You've seen the videos. Some guy with a clean desk and three monitors shows you an AI trading strategy. The backtest returns 200%. Maybe 300%. The math looks tight. The charts go up and to the right. And he's giving it away. Free.
Here's what gnaws at me.
The math is real. Not the YouTube version. But the kind underneath it. Pattern-finding tools that spot hidden shifts in markets before the crowd catches on.
A man named Jim Simons built a fund around this math. His Medallion Fund, run by a firm called Renaissance Technologies, returned about 66% a year before fees for three decades straight. After fees, the net was still about 39% a year. No other fund in history comes close over that stretch. Not Buffett. Not Soros. Nobody.
Simons died in May 2024. The math survived him. The fund still runs.
Now here's the part the videos leave out.
Around 2005, Simons gave back every outside dollar. All of it. He shut the door to anyone who didn't work at the firm. Today it manages about $55 billion for employees and their families. That's it.
The man who proved this math works refused to let one extra person trade it.
He told people why. More money chasing the same patterns kills the patterns. The crowd's weight crushes the thing the crowd is chasing. Picture a fishing hole. Works great when one guy knows about it. Tell the whole town and the fish are gone by Tuesday. This is why Renaissance sues employees who leave and try to trade on what they learned inside.
Think about the fees. Renaissance charges 5% off the top and takes 44% of the gains. Most hedge funds charge 2 and 20. Renaissance charges more than double. And still turns your money away. If the strategy could handle more cash, they would take more cash. The fee structure is a confession scratched into stone. The edge is small. The edge is fragile. The edge dies in sunlight.
So what is the guy on YouTube showing you?
A corpse.
He tuned a model against old price data until it fit like a glove. Every wiggle. Every spike. The backtest looks stunning because the model memorized the past. Like studying last year's answers and expecting to pass this year's test. In the trade they call it overfitting. And the costs nobody shows you make it worse. Every time you buy or sell, you pay the spread. You pay the price moving against you before your order fills. You pay fees your broker buries in the fine print. The guys running billion-dollar funds model those costs down to the penny. YouTube backtests skip them. That trick alone can flip a winning strategy into a loser.
The returns look real in the rearview mirror. They vanish through the windshield.
I don't think most of these creators are running a con. Some are. But most found a shiny tool, ran it on old data, watched the chart climb, and hit record. The damage is the same either way.
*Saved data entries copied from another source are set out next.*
| 154 | 88.5 | 2.65 | A | Raman and infrared | 18.3 | Eu 49%, Sm 36% |
| 155 | 88.7 | 2.66 | A | Raman and infrared | 15.8 | Eu 46%, Sm 29%, Yb 24% |
| 156 | 89.1 | 2.67 | A | Raman and infrared | 21.8 | Eu 50%, Sm 28%, Yb 21% |
| 157 | 89.3 | 2.68 | A | Raman and infrared | 17.9 | Sm 49%, Eu 31%, Yb 19% |
| 158 | 90.0 | 2.70 | A | Raman and infrared | 20.7 | Eu 47%, Sm 40% |
| 159 | 91.2 | 2.74 | A | Raman and infrared | 6.6 | Sm 53%, Eu 40% |

The eigenvectors of the lowest and highest modes follow, weighted by mass and of unit length, with one partner of any degenerate set:

| Atom | 21 cm⁻¹ (A) | 21 cm⁻¹ (A) | 22 cm⁻¹ (A) | 90 cm⁻¹ (A) | 91 cm⁻¹ (A) |
| --- | --- | --- | --- | --- | --- |
| Eu1 | 0.115 -0.099 -0.033 | -0.056 0.141 0.005 | 0.000 0.204 -0.030 | 0.033 0.068 -0.023 | -0.011 -0.007 -0.006 |
| Eu2 | 0.061 -0.231 -0.018 | -0.041 -0.092 -0.001 | -0.142 -0.046 -0.002 | -0.010 -0.041 0.030 | -0.005 -0.032 0.023 |
| Eu3 | 0.045 -0.022 -0.007 | 0.094 -0.045 0.069 | 0.003 0.182 0.038 | -0.092 -0.069 0.080 | 0.011 0.039 0.045 |
| Eu4 | 0.068 -0.063 -0.031 | -0.008 0.126 0.026 | 0.087 0.111 -0.034 | -0.090 -0.077 0.030 | 0.061 -0.004 -0.005 |
| Eu5 | 0.047 -0.059 -0.001 | 0.001 0.197 0.053 | 0.027 -0.031 0.074 | 0.032 0.101 -0.096 | -0.080 -0.022 -0.162 |
| Eu6 | 0.017 -0.194 -0.041 | -0.022 -0.127 0.014 | -0.034 -0.036 0.071 | -0.008 0.016 -0.005 | 0.001 0.035 -0.022 |
| Eu7 | -0.113 0.100 0.038 | 0.019 -0.082 0.023 | -0.046 -0.123 0.008 | 0.050 0.017 -0.001 | 0.046 0.175 0.024 |
| Eu8 | 0.076 0.033 0.013 | 0.073 -0.063 -0.015 | 0.030 0.190 -0.050 | -0.016 -0.107 -0.009 | -0.008 0.027 -0.014 |
| Eu9 | 0.003 -0.013 -0.077 | -0.071 0.147 -0.002 | 0.114 0.048 0.020 | -0.109 -0.099 0.058 | 0.038 0.020 -0.015 |
| Eu10 | -0.081 0.182 -0.079 | -0.005 -0.008 -0.042 | 0.138 0.019 -0.011 | -0.058 -0.089 0.025 | 0.018 0.058 0.036 |
| Eu11 | 0.062 0.016 -0.017 | 0.055 -0.050 -0.015 | 0.048 0.224 -0.055 | -0.002 0.053 -0.044 | -0.044 -0.051 0.046 |
| Eu12 | -0.058 0.133 -0.037 | 0.036 0.043 -0.010 | 0.006 -0.062 -0.019 | -0.009 -0.044 0.017 | 0.040 0.002 0.010 |
| Eu13 | -0.034 -0.013 -0.009 | 0.017 -0.188 0.046 | -0.065 -0.025 0.054 | -0.009 0.014 -0.012 | -0.002 0.022 -0.014 |
| Eu14 | -0.083 0.032 0.017 | -0.090 0.010 -0.024 | -0.013 -0.175 0.008 | -0.075 0.012 -0.004 | -0.087 -0.194 -0.024 |
| Eu15 | -0.056 0.074 0.009 | 0.079 -0.079 -0.081 | -0.080 -0.007 0.002 | -0.014 -0.060 0.080 | 0.006 0.027 -0.024 |
| Eu16 | -0.062 0.085 0.061 | -0.073 -0.006 0.056 | -0.010 -0.157 -0.028 | 0.097 -0.112 0.055 | -0.013 -0.418 0.028 |
| Eu17 | -0.025 0.023 0.000 | -0.036 0.205 0.023 | 0.044 -0.087 0.012 | 0.120 0.090 -0.043 | -0.028 0.036 -0.059 |
| Eu18 | 0.100 -0.064 -0.031 | 0.039 0.072 0.006 | 0.124 0.204 -0.041 | -0.009 -0.077 0.022 | 0.026 0.029 0.002 |
| Eu19 | -0.010 -0.136 -0.034 | -0.092 0.009 0.004 | -0.005 -0.148 0.067 | 0.031 -0.004 -0.018 | 0.047 0.006 -0.084 |
| Eu20 | 0.089 -0.129 0.008 | -0.077 0.158 -0.046 | -0.030 -0.020 0.000 | -0.024 -0.109 0.043 | 0.006 0.030 0.015 |
| Eu21 | 0.005 0.074 -0.031 | -0.058 0.103 -0.008 | 0.129 0.017 -0.053 | 0.033 -0.237 -0.059 | 0.038 0.128 0.007 |
| Eu22 | 0.067 -0.102 0.021 | 0.015 0.079 -0.025 | 0.025 -0.020 -0.005 | -0.003 0.192 0.053 | -0.004 -0.041 0.003 |
| Eu23 | -0.057 0.116 0.045 | -0.008 0.134 -0.004 | 0.024 -0.078 -0.015 | -0.147 -0.058 0.013 | -0.080 0.046 -0.007 |
| Eu24 | 0.046 0.005 -0.039 | -0.058 0.137 0.003 | 0.085 0.064 -0.066 | 0.014 0.139 -0.035 | -0.019 -0.057 -0.008 |
| Eu25 | -0.024 0.069 0.000 | -0.006 0.207 -0.019 | 0.006 -0.106 0.035 | -0.021 -0.108 0.015 | 0.006 0.014 0.019 |
| Eu26 | -0.035 -0.064 -0.017 | 0.029 -0.175 0.023 | -0.100 -0.005 0.030 | 0.010 -0.005 -0.007 | -0.020 -0.034 0.014 |
| Eu27 | -0.099 0.098 0.002 | 0.090 -0.053 -0.018 | -0.025 -0.035 -0.012 | 0.136 0.036 -0.006 | -0.041 0.012 -0.027 |
| Eu28 | 0.037 -0.085 -0.025 | 0.085 -0.045 0.001 | -0.013 0.058 0.058 | 0.067 0.067 0.015 | 0.040 -0.005 0.143 |
| Eu29 | -0.048 0.057 -0.058 | 0.091 -0.110 -0.036 | 0.016 -0.001 0.047 | 0.026 0.038 -0.019 | 0.040 -0.059 -0.004 |
| Eu30 | 0.000 0.093 0.049 | 0.091 -0.081 0.010 | -0.034 0.138 -0.024 | 0.174 0.159 -0.097 | -0.011 -0.026 0.031 |
| Yb1 | 0.130 -0.105 0.051 | 0.046 0.034 -0.004 | -0.097 0.048 -0.019 | -0.087 -0.116 0.017 | -0.011 0.008 -0.002 |
| Yb2 | 0.134 -0.063 0.030 | 0.040 0.028 0.013 | 0.016 0.211 -0.045 | 0.086 0.065 0.017 | -0.020 -0.033 -0.002 |
| Yb3 | 0.003 -0.139 -0.012 | 0.036 -0.175 0.011 | -0.125 -0.009 0.033 | 0.056 0.002 -0.017 | 0.012 0.027 -0.008 |
| Yb4 | -0.125 0.159 -0.038 | 0.092 0.113 -0.015 | 0.015 -0.109 0.078 | 0.041 0.061 -0.012 | -0.006 -0.036 0.007 |
| Yb5 | -0.035 0.012 -0.008 | 0.097 -0.106 -0.044 | -0.091 0.037 -0.039 | -0.077 -0.043 0.041 | 0.005 0.026 -0.014 |
| Yb6 | -0.033 0.110 -0.020 | 0.006 0.164 0.042 | 0.077 -0.106 0.015 | -0.007 0.099 -0.012 | -0.016 -0.030 -0.002 |
| Yb7 | -0.107 0.100 0.025 | 0.053 -0.150 0.082 | -0.015 -0.080 0.059 | -0.028 0.020 -0.017 | 0.109 0.035 -0.025 |
| Yb8 | -0.099 0.106 0.024 | -0.033 -0.128 0.034 | -0.081 -0.120 0.061 | 0.016 -0.016 0.022 | -0.021 -0.059 -0.040 |
| Yb9 | 0.055 -0.103 0.013 | 0.021 -0.043 -0.088 | -0.056 0.054 -0.023 | 0.005 -0.060 0.026 | -0.019 0.036 -0.050 |
| Yb10 | 0.063 -0.199 0.006 | -0.164 -0.010 -0.042 | -0.034 -0.102 0.004 | -0.033 0.012 -0.020 | -0.035 -0.047 0.059 |
| Yb11 | 0.141 -0.073 -0.002 | -0.068 0.158 -0.013 | 0.099 0.114 -0.083 | 0.083 0.076 0.026 | -0.028 -0.013 0.019 |
| Yb12 | -0.013 0.173 0.009 | -0.030 -0.023 -0.028 | 0.094 0.052 -0.079 | -0.035 0.087 -0.038 | -0.145 -0.009 0.056 |
| Yb13 | -0.061 0.036 0.073 | 0.048 -0.165 0.020 | -0.116 -0.010 0.019 | -0.045 -0.007 0.002 | -0.020 -0.028 0.018 |
| Yb14 | 0.048 -0.181 0.020 | -0.056 -0.144 -0.008 | -0.088 -0.005 -0.012 | -0.056 -0.002 -0.040 | 0.014 -0.029 0.014 |
| Yb15 | -0.033 0.188 -0.038 | 0.050 -0.078 -0.065 | 0.025 0.157 -0.081 | 0.026 0.105 -0.025 | 0.020 0.020 0.045 |
| Yb16 | 0.104 -0.044 0.050 | -0.017 0.232 0.024 | 0.013 -0.015 -0.053 | -0.104 -0.092 -0.051 | 0.049 0.013 0.011 |
| Sm1 | -0.036 0.165 -0.031 | 0.082 -0.099 0.048 | 0.125 0.106 0.020 | -0.056 -0.143 -0.097 | -0.085 0.023 -0.408 |
| Sm2 | -0.064 0.160 0.011 | 0.056 -0.059 -0.016 | 0.025 0.065 -0.015 | -0.217 -0.111 0.250 | 0.068 0.002 -0.062 |
| Sm3 | 0.021 -0.114 0.095 | -0.122 0.003 0.012 | -0.059 -0.146 -0.005 | 0.062 -0.025 0.062 | -0.035 -0.009 0.027 |
| Sm4 | 0.000 -0.201 0.004 | -0.086 -0.077 0.024 | -0.024 -0.091 0.006 | 0.121 -0.023 0.105 | -0.028 0.047 -0.040 |
| Sm5 | -0.049 0.124 -0.008 | -0.069 0.050 -0.065 | 0.069 0.000 -0.047 | 0.232 0.204 -0.100 | -0.031 -0.123 0.027 |
| Sm6 | 0.044 -0.080 0.017 | 0.079 -0.071 -0.032 | -0.081 0.018 0.007 | -0.014 0.089 -0.158 | 0.004 -0.031 0.027 |
| Sm7 | -0.046 -0.009 0.017 | -0.137 0.006 0.015 | 0.012 -0.162 0.007 | -0.151 0.024 -0.153 | 0.131 0.124 -0.029 |
| Sm8 | -0.111 0.065 0.021 | -0.044 -0.006 0.089 | 0.013 -0.215 0.126 | 0.066 0.075 0.124 | 0.126 0.340 0.396 |

The lowest mode of ordering F3-596 (P1), at 21 cm⁻¹ (A). Its kinetic energy and motion: Eu 45%, Yb 39%, Sm 17%. The arrows give the atoms' displacements, much enlarged and seen along two edges of the cell. Those under 15% of the largest are left out.

The highest mode of ordering F3-596 (P1), at 91 cm⁻¹ (A). Its kinetic energy and motion: Sm 53%, Eu 40%. The arrows give the atoms' displacements, much enlarged and seen along two edges of the cell. Those under 15% of the largest are left out.

#### Convergence and error bars

To test the settings, a mode was frozen in, by 0.03 Å for the atom that moves most, in both senses. The table has its normal coordinate Q in Å √amu, and the returned forces projected on it, in eV/(Å √amu). The frequency is 521.47 times the root of (F₋ − F₊)/2Q.

| Mode | k-mesh | Cutoff (eV) | Q | F₊ | F₋ | cm⁻¹ |
| --- | --- | --- | --- | --- | --- | --- |
| 21 cm⁻¹ (A) | 3×3×3 | 500 | 1.54140 | -0.002526 | 0.002443 | 20.94 |
| 21 cm⁻¹ (A) | 5×5×4 | 500 | 1.54140 | -0.002605 | 0.002403 | 21.02 |
| 21 cm⁻¹ (A) | 3×3×3 | 650 | 1.54140 | -0.002529 | 0.002440 | 20.93 |
| 91 cm⁻¹ (A) | 3×3×3 | 500 | 0.68440 | -0.021097 | 0.020797 | 91.23 |
| 91 cm⁻¹ (A) | 5×5×4 | 500 | 0.68440 | -0.020785 | 0.021049 | 91.16 |
| 91 cm⁻¹ (A) | 3×3×3 | 650 | 0.68440 | -0.021126 | 0.020783 | 91.25 |

So the mode at 21 cm⁻¹ (A) moves by 0.08 for the finer mesh, 0.00 for the higher cutoff, 0.01 for freezing the mode in place of single atoms and 0.02 for the noise in the force constants, which add in quadrature to ±0.1 cm⁻¹.

So the mode at 91 cm⁻¹ (A) moves by 0.06 for the finer mesh, 0.02 for the higher cutoff, 0.01 for freezing the mode in place of single atoms and 0.01 for the noise in the force constants, which add in quadrature to ±0.1 cm⁻¹.

The error bars are numerical, and rounded up. They leave out the functional's own error, which is usually the larger, and all effects of temperature.

#### Against the learned potential

The search kept no frequencies for this cell, so they can't be compared.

Here's what I keep. A filter. One question I burned into the wall above my desk.
If this strategy works, why is he teaching it instead of trading it?
Jim Simons answered that question with $55 billion locked behind a door he welded shut. He spent decades proving the math was golden. Then he melted the key.
The guy giving it away for free is not more generous than Simons.
He just doesn't have what Simons had.